◆ What the task requires:
Use the passage on preparing fresh crab to answer these questions.
1. For how long should the crab be cooked in boiling water per 450g of weight?
2. What shape is the apron in a female crab?
3. Which tool is used to cut through each side of the leg shells?

◆ Passage shown:
Fresh crab is healthy, delicious and reasonably priced but can be intimidating to prepare.

However once you have demystified the process you will find a number of interesting recipes for which you can use your fresh crab.

1. Live crabs provide the freshest meat but they must be humanely killed before cooking. Place the crab belly up on a board. Using a large chef’s knife, plunge it straight down into the crab’s head, between or just below the eyes.

2. Cook the crab in a pan of boiling water for 5 minutes per 450g of weight.

3. The crab can be served whole with tools for diners to use themselves or the cooked meat can be used in recipes. Place the crab on a board, belly up and twist off the legs and claws. Lift off and dispose of the ‘apron’ (the tail), which is long and pointed in a male and short and broad in a female.

4. Pull the body out of the shell and remove and dispose of the feathery gills and grey stomach sac. Cut the body into pieces and pick out the meat using your fingers, a crab pick or a small knife. Scrape the brown meat from the shell but keep it separate from the white meat. Also remove and separate the roe, if there is any.

5. Crack the claws with the back of a large knife and pull out the meat in a single piece or large chunks.

6. Cut through each side of the leg shells with scissors. Pull away the shell halves to expose and remove the meat.

◆ Information shown:
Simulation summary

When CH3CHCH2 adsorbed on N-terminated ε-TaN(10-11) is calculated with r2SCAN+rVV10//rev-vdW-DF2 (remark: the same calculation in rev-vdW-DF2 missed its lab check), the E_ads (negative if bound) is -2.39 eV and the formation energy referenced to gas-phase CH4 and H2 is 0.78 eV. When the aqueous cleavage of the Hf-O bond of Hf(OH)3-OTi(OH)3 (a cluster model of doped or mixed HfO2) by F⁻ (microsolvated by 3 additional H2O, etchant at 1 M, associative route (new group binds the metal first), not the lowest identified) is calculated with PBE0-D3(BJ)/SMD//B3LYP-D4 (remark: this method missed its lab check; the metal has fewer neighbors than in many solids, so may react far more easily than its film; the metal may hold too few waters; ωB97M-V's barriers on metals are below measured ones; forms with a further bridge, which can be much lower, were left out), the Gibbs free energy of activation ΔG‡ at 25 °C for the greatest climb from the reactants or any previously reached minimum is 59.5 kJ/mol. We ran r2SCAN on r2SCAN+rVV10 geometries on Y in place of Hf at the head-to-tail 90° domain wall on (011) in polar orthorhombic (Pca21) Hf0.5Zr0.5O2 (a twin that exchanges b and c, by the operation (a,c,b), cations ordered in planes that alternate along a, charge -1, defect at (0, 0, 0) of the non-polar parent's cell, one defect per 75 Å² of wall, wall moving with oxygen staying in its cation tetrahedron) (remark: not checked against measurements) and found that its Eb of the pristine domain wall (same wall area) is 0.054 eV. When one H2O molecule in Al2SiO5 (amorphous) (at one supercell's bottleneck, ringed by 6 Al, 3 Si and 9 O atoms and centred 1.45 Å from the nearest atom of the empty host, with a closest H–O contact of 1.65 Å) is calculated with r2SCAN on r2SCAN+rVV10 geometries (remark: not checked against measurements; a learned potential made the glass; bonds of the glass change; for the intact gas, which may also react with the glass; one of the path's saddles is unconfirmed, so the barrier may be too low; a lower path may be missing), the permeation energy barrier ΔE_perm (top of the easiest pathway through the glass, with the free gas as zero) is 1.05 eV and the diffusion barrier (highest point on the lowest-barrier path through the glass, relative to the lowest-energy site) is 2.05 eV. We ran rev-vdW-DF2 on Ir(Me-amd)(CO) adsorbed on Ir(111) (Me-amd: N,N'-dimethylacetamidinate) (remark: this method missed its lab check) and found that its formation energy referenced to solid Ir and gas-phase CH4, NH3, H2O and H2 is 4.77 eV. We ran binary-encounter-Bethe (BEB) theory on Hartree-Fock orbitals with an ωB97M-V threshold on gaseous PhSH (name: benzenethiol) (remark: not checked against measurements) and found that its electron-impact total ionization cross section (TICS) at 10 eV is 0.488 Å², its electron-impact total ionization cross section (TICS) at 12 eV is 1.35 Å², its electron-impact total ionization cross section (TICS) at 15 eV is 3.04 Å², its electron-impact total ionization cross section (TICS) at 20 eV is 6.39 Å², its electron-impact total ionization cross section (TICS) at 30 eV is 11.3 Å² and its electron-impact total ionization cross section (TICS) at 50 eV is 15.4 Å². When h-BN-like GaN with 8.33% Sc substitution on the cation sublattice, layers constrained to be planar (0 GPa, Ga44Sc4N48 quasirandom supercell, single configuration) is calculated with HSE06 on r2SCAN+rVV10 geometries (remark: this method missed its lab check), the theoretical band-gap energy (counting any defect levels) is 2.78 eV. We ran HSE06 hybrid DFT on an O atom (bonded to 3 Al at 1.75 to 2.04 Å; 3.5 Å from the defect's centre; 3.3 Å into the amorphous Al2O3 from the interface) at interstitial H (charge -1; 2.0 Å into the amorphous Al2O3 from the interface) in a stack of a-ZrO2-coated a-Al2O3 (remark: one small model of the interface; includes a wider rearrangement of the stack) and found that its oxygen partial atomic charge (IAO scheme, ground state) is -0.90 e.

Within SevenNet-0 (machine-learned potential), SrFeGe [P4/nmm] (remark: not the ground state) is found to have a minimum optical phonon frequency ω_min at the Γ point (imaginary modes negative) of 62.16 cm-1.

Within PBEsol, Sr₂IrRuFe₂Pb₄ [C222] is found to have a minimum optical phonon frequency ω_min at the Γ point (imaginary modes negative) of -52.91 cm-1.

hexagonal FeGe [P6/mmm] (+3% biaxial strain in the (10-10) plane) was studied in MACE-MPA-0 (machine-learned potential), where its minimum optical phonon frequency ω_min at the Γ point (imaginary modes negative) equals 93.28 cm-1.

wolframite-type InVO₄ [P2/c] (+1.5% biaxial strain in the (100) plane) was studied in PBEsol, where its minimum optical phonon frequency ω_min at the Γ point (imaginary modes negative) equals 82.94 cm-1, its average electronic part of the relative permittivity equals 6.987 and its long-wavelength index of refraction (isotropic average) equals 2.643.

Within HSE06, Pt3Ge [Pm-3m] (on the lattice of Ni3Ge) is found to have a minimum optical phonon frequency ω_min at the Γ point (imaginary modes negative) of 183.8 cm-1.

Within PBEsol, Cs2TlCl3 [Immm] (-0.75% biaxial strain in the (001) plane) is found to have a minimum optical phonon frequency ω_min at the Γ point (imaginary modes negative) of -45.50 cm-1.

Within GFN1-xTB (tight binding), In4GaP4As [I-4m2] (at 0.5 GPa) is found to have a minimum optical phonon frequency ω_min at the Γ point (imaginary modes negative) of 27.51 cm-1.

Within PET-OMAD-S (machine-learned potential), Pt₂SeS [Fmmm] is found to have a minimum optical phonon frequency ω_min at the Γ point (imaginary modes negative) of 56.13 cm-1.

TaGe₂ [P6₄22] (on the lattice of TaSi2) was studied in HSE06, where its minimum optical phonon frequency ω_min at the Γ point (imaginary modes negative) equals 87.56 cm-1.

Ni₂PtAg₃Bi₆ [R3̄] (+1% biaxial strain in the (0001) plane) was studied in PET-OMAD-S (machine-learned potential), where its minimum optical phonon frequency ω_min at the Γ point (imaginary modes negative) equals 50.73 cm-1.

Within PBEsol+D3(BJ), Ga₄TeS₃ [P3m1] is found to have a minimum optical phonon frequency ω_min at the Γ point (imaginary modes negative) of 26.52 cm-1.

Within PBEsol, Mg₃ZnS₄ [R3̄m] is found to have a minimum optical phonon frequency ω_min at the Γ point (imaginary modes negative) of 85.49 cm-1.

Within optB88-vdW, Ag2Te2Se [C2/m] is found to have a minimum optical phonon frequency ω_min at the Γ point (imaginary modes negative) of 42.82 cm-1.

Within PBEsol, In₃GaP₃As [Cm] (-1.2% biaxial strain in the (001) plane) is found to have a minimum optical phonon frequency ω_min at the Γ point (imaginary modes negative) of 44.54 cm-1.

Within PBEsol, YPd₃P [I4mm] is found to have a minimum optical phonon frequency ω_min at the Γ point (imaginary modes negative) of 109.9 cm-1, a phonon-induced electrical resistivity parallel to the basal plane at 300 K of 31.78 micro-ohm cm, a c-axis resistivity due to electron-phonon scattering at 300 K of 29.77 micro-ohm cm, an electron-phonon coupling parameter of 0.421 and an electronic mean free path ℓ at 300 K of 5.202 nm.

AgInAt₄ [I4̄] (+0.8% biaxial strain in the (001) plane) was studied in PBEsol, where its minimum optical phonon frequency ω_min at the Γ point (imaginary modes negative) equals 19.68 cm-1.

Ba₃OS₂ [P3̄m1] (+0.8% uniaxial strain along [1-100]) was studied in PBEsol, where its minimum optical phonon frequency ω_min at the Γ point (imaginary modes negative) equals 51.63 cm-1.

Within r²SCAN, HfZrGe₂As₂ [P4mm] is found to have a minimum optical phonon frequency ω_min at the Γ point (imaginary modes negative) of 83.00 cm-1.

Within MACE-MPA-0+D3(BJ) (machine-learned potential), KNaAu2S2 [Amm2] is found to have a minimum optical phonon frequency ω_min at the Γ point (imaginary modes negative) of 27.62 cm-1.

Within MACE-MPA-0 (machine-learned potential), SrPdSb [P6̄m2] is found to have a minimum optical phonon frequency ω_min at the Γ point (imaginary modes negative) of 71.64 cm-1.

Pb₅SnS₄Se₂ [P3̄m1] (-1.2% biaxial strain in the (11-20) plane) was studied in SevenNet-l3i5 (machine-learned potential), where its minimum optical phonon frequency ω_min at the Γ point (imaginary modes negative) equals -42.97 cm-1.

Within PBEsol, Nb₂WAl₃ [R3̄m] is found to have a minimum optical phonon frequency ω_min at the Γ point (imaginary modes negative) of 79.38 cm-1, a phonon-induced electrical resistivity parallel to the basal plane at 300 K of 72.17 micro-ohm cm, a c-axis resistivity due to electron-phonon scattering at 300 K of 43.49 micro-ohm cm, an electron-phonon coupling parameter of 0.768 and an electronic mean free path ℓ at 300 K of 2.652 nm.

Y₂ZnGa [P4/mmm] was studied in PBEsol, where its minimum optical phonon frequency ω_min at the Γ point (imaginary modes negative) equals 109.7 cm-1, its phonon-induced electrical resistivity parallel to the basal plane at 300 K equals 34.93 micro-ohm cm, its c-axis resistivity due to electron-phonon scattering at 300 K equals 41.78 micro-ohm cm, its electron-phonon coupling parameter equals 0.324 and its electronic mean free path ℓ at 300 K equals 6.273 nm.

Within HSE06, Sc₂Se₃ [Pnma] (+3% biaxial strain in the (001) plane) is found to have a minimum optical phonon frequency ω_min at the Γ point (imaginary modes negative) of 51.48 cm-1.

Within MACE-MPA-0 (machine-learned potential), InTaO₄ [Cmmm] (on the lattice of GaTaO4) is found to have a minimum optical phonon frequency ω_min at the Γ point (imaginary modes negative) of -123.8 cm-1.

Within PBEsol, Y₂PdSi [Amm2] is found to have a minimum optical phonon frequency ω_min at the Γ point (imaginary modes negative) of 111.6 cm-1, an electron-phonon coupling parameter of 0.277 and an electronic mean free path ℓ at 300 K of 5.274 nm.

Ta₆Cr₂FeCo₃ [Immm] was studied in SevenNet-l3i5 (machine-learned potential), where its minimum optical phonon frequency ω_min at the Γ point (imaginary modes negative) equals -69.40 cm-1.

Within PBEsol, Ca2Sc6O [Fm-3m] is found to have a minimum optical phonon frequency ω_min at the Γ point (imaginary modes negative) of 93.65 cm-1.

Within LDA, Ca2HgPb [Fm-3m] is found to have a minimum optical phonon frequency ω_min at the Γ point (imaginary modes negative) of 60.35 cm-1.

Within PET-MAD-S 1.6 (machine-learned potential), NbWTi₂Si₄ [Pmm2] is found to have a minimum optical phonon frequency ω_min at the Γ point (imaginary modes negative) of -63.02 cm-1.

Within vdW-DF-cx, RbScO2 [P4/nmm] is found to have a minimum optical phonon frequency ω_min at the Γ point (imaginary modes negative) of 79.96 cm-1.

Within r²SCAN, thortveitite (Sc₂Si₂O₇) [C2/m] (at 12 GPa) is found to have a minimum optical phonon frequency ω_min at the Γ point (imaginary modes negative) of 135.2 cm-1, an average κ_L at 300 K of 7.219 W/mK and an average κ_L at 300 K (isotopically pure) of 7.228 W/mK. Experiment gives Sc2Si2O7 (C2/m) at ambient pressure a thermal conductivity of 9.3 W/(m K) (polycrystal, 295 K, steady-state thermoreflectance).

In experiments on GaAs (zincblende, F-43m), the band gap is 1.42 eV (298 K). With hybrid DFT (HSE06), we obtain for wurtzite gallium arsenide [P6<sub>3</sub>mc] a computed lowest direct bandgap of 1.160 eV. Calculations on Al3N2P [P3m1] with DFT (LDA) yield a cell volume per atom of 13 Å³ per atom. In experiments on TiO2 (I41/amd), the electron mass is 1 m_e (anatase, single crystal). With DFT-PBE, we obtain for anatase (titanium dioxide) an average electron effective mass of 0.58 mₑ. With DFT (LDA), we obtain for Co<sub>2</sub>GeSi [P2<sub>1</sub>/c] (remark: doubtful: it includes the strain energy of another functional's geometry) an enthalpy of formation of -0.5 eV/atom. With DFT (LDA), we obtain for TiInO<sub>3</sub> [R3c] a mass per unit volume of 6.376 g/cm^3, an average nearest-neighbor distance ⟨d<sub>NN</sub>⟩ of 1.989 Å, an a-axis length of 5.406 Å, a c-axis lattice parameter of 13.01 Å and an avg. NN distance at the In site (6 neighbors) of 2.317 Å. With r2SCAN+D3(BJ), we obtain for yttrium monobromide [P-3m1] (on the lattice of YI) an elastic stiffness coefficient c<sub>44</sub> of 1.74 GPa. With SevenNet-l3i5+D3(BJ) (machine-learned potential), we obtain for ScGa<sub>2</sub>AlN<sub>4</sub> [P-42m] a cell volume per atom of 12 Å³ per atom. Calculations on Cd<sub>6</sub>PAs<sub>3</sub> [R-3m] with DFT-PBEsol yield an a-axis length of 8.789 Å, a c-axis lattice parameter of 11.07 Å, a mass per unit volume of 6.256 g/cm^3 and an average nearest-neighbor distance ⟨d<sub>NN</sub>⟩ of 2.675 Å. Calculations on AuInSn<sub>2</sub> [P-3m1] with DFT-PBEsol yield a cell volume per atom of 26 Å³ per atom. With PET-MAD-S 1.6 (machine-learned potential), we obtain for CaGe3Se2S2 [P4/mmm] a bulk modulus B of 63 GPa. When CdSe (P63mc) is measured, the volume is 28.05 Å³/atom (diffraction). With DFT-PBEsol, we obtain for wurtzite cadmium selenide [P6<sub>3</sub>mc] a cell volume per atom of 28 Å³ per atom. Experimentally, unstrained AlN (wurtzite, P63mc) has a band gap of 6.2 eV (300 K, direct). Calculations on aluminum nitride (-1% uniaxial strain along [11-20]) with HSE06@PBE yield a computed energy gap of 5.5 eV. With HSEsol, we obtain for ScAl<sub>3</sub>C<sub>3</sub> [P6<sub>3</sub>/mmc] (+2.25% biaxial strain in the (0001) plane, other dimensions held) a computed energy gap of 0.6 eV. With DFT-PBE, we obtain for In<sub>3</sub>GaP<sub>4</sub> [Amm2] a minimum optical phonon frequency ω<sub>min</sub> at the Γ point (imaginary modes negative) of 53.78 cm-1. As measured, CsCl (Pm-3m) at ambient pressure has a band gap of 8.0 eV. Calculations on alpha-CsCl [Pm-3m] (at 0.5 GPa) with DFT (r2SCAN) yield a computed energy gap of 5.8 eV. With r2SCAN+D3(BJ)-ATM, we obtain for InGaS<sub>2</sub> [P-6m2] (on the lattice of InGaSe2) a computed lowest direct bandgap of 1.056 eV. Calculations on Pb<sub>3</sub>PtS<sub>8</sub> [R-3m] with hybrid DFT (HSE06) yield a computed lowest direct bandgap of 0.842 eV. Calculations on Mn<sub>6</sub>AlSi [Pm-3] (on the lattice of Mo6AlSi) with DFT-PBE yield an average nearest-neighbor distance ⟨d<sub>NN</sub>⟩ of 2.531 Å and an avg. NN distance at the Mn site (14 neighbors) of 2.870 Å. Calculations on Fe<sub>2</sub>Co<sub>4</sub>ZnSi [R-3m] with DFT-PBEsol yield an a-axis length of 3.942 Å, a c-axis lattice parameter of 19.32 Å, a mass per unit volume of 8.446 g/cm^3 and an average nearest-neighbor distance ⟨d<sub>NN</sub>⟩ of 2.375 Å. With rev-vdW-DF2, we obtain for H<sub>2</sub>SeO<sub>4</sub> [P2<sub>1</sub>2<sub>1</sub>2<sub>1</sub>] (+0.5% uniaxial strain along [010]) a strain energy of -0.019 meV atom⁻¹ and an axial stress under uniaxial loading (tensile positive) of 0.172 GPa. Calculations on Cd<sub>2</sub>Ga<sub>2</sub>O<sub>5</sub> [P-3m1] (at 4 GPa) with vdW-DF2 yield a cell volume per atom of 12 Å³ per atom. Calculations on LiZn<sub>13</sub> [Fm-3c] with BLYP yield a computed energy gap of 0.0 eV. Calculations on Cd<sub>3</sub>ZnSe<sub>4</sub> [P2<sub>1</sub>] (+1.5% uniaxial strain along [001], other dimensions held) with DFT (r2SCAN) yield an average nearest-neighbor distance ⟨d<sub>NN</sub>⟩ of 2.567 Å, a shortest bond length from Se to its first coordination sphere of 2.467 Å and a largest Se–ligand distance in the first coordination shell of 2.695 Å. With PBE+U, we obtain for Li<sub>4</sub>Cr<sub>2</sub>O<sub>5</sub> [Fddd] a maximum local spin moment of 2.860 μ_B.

◆ Result of the exercise:
1. 5 minutes.
2. Short and broad.
3. Scissors.